The keynote talk will be given by Mikkel Thorup from the Department of Computer Science, University of Copenhagen.

# Fast and Powerful Hashing using Tabulation

Randomized algorithms are often enjoyed for their simplicity, but the hash functions employed to yield the desired probabilistic guarantees are often too complicated to be practical. Here we survey recent results on how simple hashing schemes based on tabulation provide unexpectedly strong guarantees.

Simple tabulation hashing dates back to Zobrist 1970. Keys are viewed as consisting of c characters and we have precomputed character tables h1,...,hq mapping characters to random hash values. A key x = (x1, ..., xc) is hashed to h1x1 ⊕ h2x2..... ⊕ hcxc. This schemes is very fast with character tables in cache. While simple tabulation is not even 4-independent, it does provide many of the guarantees that are normally obtained via higher independence, e.g., linear probing and Cuckoo hashing.

Next we consider twisted tabulation where one character is "twisted" with some simple operations. The resulting hash function has powerful distributional properties: Chernoff-Hoeffding type tail bounds and a very small bias for min-wise hashing.
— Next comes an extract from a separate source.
Calculations on ordered W0.5Mo0.5 (Cmme, No. 67) with GGA-PBEsol yield a N(E) within ~0.2 eV of E_F of 0.550 states/eV per atom and a ⟨v_F⟩ of 7.364 10⁵ m/s. Calculations on a (100) slab of ordered Ge0.5Si0.5O2 (Cmmm, No. 65) (9.2 Å film) with rSCAN yield a calculated lowest direct bandgap of 2.929 eV. Calculations on O1 S3 Yb4 (Pm-3m, No. 221) with GGA-PBE (remark: doubtful) yield an average volume per atom of 20.0 A^3/atom. Calculations on Co1 Mn1 (Pm-3m, No. 221) with GGA-PBEsol yield a length of lattice vector a of 2.809 Å, a density of 8.531 g cm⁻³, a mean NN distance of 2.433 Å and a closest atom–atom distance of 2.433 Å. With r²SCAN, we obtain for Na6 O1 S5 (P31m, No. 157) an E_form of -1.06 eV atom⁻¹. Calculations on a sheet of NbSnPtSe4S2 with GGA-PBEsol (remark: doubtful) yield a N(E) within ~0.4 eV of E_F of 0.385 states/eV per atom. With PET-OMat-S (machine-learned potential), we obtain for a V_Sb[0] center (next to 1 Al and 3 In) in ordered In0.5Al0.5Sb (P3m1, No. 156) (36-atom cell, from the pure elements) a formation energy of 2.04 eV. Calculations on a 2D sheet of In1 Sb1 Te3 (R3m, No. 160) (2 layers) with PBE+D4 (remark: doubtful) yield a N(E) within ~0.2 eV of E_F of 0.120 states/eV per atom. With PET-OMat-S (machine-learned potential), we obtain for Bi substituting for S in 3R-Ta2CS2 (R-3m) (1 in 14) (remark: doubtful: it includes the strain energy of another functional's geometry) a ΔE_sub of 2.00 eV. With PBE+D3(BJ), we obtain for CdSnO3 (R32) a calculated max. energy gap near E_F of 0.439 eV and a calculated energy gap between occupied and unoccupied states of 0.439 eV. When CdSnO3 (Pnma) is measured, the band gap is 3.0 eV (powder). Calculations on Hf1 S5 Se1 Sn2 (Cm, No. 8) with vdW-DF-cx yield a CBM effective mass of 0.67 mₑ. With GGA-PBEsol, we obtain for Bi2 Ni3 Sn2 (C2/m, No. 12) an average volume per atom of 18.9 A^3/atom. Calculations on a (11-20) slab of ordered InP0.6Sb0.4 (R3m, No. 160) (6.5 Å film) with r2SCAN+D4 yield an ionisation energy of 5.14 eV. Calculations on a neutral O interstitial in InGa2P3 (I-4m2) (30-atom cell) with r²SCAN yield a calculated max. energy gap near E_F of 1.508 eV and a calculated energy gap between occupied and unoccupied states of 1.508 eV. Calculations on Cd1 S1 Se2 Zn2 (P1, No. 1) with Stillinger-Weber (force field) yield a polycrystalline shear wave velocity of 2.550 km/s and a θ_D from the mean sound velocity of 296.4 K. Calculations on Al5 Cu3 Ru2 (C2/m, No. 12) with MACE-MPA-0 (machine-learned potential) yield a softest optical mode frequency at q = 0 (negative if unstable) of 63.16 cm^-1. With GGA-PBE, we obtain for a V_P[0] center (next to 4 Co and 3 Ni) in Co3 Ni3 P4 (Pmm2, No. 25) (30-atom cell) an average outward breathing displacement of the defect's nearest neighbours of 0.077 Å and a largest host-atom relaxation distance of 0.242 Å. With r2SCAN+rVV10, we obtain for the (11-20) surface of SnGeSi (P3m1) (4.2 Å film, hydrogen-capped) a conduction band minimum below the vacuum level of 2.93 eV. With LDA, we obtain for a 2D sheet of Cu1 O2 Sn1 (P4mm, No. 99) (3 layers) a cleavage energy E_cl of 0.30 J m-2. With GGA-PBE, we obtain for As2 Sn1 Te2 Ti1 (Imm2, No. 44) a N(E) within ~0.2 eV of E_F of 0.596 states/eV per atom. Calculations on SnCN2H5I3 (Amm2, No. 38) with PBEsol+D3 yield an average volume per atom of 19.6 A^3/atom. Experiment gives SnCN2H5I3 (Amm2) a volume of 21.13 Å³/atom (340 K, diffraction). With r2SCAN+rVV10, we obtain for a 2D sheet of S1 Se1 W1 (P-3m1, No. 164) (2 layers) (remark: doubtful) an ionisation energy of 4.54 eV. With PW91, we obtain for the (11-20) surface of MgTiNi2Bi2 (R3m) (4.3 Å film) an ionisation energy of 4.15 eV. Calculations on a Bi_Mg center in Al1 Ga1 Mg1 O4 (Imma, No. 74) (1 in 4) with GGA-PBE yield a length of lattice vector a of 5.872 Å, a cell parameter along the b axis of 6.060 Å, a lattice parameter c of 8.610 Å, an average distance from the dopant site to its 4 nearest neighbors of 2.236 Å and a lattice volume change on a per-atom basis of 6.632 %. Calculations on a V_P[0] center (site 1 of 3) in ordered In0.5Ga0.5P0.5As0.5 (P1, No. 1) (24-atom cell) with GGA-PBE yield an average outward breathing displacement of the defect's nearest neighbours of -0.151 Å and a largest host-atom relaxation distance of 0.420 Å. With r²SCAN, we obtain for a (001) slab of Ir1 Nb1 Si1 (Pnma, No. 62) (10.9 Å film) a mean NN distance of 2.478 Å, a film thickness measured between the outermost atomic centers of 9.424 Å and a closest atom–atom distance of 2.358 Å. Calculations on a neutral Y vacancy in M'-YTaO4 (P2/c) (24-atom cell) with r2SCAN+rVV10 yield a net spin magnetisation per cell of 3 μ_B and a max. atomic spin moment m_s of 0.540 μ_B. With GGA-PBE, we obtain for a (010)-oriented film of Ta1 W1 (about 9 Å thick ({110} on the underlying cubic axes), with Ti for the outermost Ta) a N(E) within ~0.2 eV of E_F of 1.352 states/eV per atom. Calculations on the (110) surface of Heusler LuCu2In (Fm-3m) (7.0 Å film) with GGA-PBE yield a mean NN distance of 2.796 Å, a film thickness measured between the outermost atomic centers of 4.736 Å and a closest atom–atom distance of 2.788 Å. With GGA-PBE, we obtain for a (001) slab of In2 N3 Y1 (Immm, No. 71) (19.9 Å film) a WF of 4.84 eV. With PBE0, we obtain for Bi substituting for Ge (4-fold site) in Ge5SiN8 (R-3m) (1 in 10) (remark: doubtful: the moment doesn't fit the electron count, so bands are partly filled on this k-mesh) a calculated max. energy gap near E_F of 0.756 eV, a calculated energy gap between occupied and unoccupied states of 0.000 eV, a net spin magnetisation per cell of 0.556 μ_B and a max. atomic spin moment m_s of 0.100 μ_B. Calculations on 4H-SiC (P63mc, No. 186) with GGA-PBE yield a calculated max. energy gap near E_F of 2.230 eV and a calculated energy gap between occupied and unoccupied states of 2.230 eV. Experiment gives it a band gap of 3.26 eV (4H, indirect).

Finally, we consider double tabulation where we compose two simple tabulation functions, applying one to the output of the other, and show that this yields very high independence in the classic framework of Carter and Wegman 1977. In fact, w.h.p., for a given set of size proportional to that of the space consumed, double tabulation gives fully-random hashing.

While these tabulation schemes are all easy to implement and use, their analysis is not.

# Mikkel Thorup

Mikkel Thorup is a Fellow of the ACM and of AT&T, and a Member of the Royal Danish Academy of Sciences and Letters. He is co-winner of the 2011 MAA Robbins Award and winner of the 2015 Villum Kann Rasmussen Award for Technical and Scientific Research, which is Denmark's biggest individual prize for research. His main work is in algorithms and data structures, and he is the editor of this area for the Journal of the ACM. One of his best-known results is a linear-time algorithm for the single-source shortest paths problem in undirected graphs.